Find the Edit Deployment button

Step 1

RunComfy Edit Deployment Step #1

Step 2

RunComfy Edit Deployment Step #2

Update workflow version

If you Cloud Saved a new workflow version (for example, you fixed bugs, optimized nodes, or added features), your deployment will continue running the version it was created with. To use the new version:
  1. test the new version in a ComfyUI session to confirm it runs end-to-end
  2. edit the deployment and select the new workflow version
  3. (important) re-check your API overrides — node IDs or input names may have changed between versions

Select a version in the dropdown

RunComfy Edit Deployment Step #3

Change hardware

You can adjust the GPU hardware tier at any time, for example, upgrade to higher VRAM for larger models or higher throughput.

Change autoscaling

You can update autoscaling rules at any time, including:
  • min/max instances
  • queue size
  • keep-warm duration
Tune these settings to balance latency (warm capacity, higher max) vs. cost (scale-to-zero, shorter keep-warm).

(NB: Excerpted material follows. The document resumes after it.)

{"compound": "ZnGa2GeAs4", "space_group": "I-42m", "system": "Ga-on-Zn antisite (Ga_{Zn}), in the growth that favours it most", "method": "ML-r²SCAN with HSE06 band edges", "remark": "further charges may be stable", "formation energy (EF = Eg/2) [eV]": 0.2}
{"compound": "Cs2Li3Zr2Ag3Se8", "space_group": "C2", "method": "ML-r²SCAN+rVV10", "conduction-band effective mass [m_e]": 1.6}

Rollout behavior (what happens after you save)

Deployment changes roll out via a rolling update:
  • For workflow version or hardware updates: existing instances finish in-flight requests on the old config while new instances start with the updated config; once ready, new requests are routed to the new instances.
  • For autoscaling-only changes: the system adjusts the current instance pool according to the new rules.
This avoids downtime for most production use cases.

Disable / enable a deployment

  • Disable: new and in-flight requests are rejected and instances are shut down (stops billing). The configuration is preserved so you can re-enable later.
  • Enable: the deployment restarts and begins accepting requests again, scaling according to your autoscaling rules.

Delete a deployment

If a deployment is no longer needed, you can delete it permanently. This removes the deployment configuration and stops any associated costs, but your underlying workflow remains available for future deployments. Before deleting, note down any settings you want to keep for reference—the action is irreversible.